Document extract:
【连通图|点连通度】POJ-1966 Cable TV Network

Cable TV Network
Time Limit: 1000MS Memory Limit: 30000K

Description
The interconnection of the relays in a cable TV network is bi-directional. The network is connected if there is at least one interconnection path between each pair of relays present in the network. Otherwise the network is disconnected. An empty network or a network with a single relay is considered connected. The safety factor f of a network with n relays is:
1. n, if the net remains connected regardless the number of relays removed from the net.
2. The minimal number of relays that disconnect the network when removed.

For example, consider the nets from figure 1, where the circles mark the relays and the solid lines correspond to interconnection cables. The network (a) is connected regardless the number of relays that are removed and, according to rule (1), f=n=3. The network (b) is disconnected when 0 relays are removed, hence f=0 by rule (2). The network (c) is disconnected when the relays 1 and 2 or 1 and 3 are removed. The safety factor is 2.

Input
Write a program that reads several data sets from the standard input and computes the safety factor for the cable networks encoded by the data sets. Each data set starts with two integers: 0<=n<=50,the number of relays in the net, and m, the number of cables in the net. Follow m data pairs (u,v), u < v, where u and v are relay identifiers (integers in the range 0..n-1). The pair (u,v) designates the cable that interconnects the relays u and v. The pairs may occur in any order.Except the (u,v) pairs, which do not contain white spaces, white spaces can occur freely in input. Input data terminate with an end of file and are correct.

Output
For each data set, the program prints on the standard output, from the beginning of a line, the safety factor of the encoded net.

Sample Input

0 0
1 0
3 3 (0,1) (0,2) (1,2)

Activity 1: Please list each network in figure 1 of the Cable TV Network problem together with the safety factor the problem gives for it.
Activity 2:
Answer these questions from the Cable TV Network problem:
(a) What is the time limit?
(b) What is the largest number of relays a data set may have?
(c) How does the input data terminate?

Entries supplied:
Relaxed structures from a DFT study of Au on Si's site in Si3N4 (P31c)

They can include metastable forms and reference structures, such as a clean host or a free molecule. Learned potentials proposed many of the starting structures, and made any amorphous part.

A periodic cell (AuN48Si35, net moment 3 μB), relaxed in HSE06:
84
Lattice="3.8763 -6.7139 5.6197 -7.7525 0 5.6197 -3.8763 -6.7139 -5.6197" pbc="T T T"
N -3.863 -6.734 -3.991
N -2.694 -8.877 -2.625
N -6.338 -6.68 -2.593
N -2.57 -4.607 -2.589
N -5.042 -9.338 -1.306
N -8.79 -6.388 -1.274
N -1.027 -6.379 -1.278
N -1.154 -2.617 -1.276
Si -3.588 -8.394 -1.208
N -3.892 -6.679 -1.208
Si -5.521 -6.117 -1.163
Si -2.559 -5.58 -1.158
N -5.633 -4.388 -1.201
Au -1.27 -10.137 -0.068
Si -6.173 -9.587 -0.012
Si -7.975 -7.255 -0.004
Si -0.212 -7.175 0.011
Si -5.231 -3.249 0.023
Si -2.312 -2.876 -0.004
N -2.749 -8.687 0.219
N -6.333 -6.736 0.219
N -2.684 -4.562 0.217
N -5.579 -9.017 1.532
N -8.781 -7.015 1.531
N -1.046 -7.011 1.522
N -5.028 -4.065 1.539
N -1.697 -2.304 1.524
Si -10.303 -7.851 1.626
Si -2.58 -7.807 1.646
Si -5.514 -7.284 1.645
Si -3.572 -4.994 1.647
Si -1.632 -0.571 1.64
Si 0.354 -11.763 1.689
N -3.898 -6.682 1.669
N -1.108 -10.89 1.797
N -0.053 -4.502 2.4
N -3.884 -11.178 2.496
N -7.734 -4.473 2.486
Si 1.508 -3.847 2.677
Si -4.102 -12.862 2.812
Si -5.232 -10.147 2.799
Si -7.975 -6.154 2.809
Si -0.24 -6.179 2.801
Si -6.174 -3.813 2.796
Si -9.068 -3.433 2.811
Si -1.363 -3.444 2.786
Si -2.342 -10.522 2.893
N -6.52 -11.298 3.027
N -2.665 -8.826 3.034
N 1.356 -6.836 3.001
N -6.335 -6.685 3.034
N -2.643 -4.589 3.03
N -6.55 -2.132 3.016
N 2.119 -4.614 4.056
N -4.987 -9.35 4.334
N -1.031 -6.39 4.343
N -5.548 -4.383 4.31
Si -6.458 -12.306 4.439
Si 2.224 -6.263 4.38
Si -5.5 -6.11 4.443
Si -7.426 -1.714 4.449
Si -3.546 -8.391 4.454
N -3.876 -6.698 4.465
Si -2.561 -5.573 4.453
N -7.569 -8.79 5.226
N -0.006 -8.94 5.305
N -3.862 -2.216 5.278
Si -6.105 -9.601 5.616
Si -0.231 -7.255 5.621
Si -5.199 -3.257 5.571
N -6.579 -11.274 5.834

Expected output 1:
(a): 3
(b): 0
(c): 2

Expected output 2:
(a) 1000MS
(b) 50
(c) With an end of file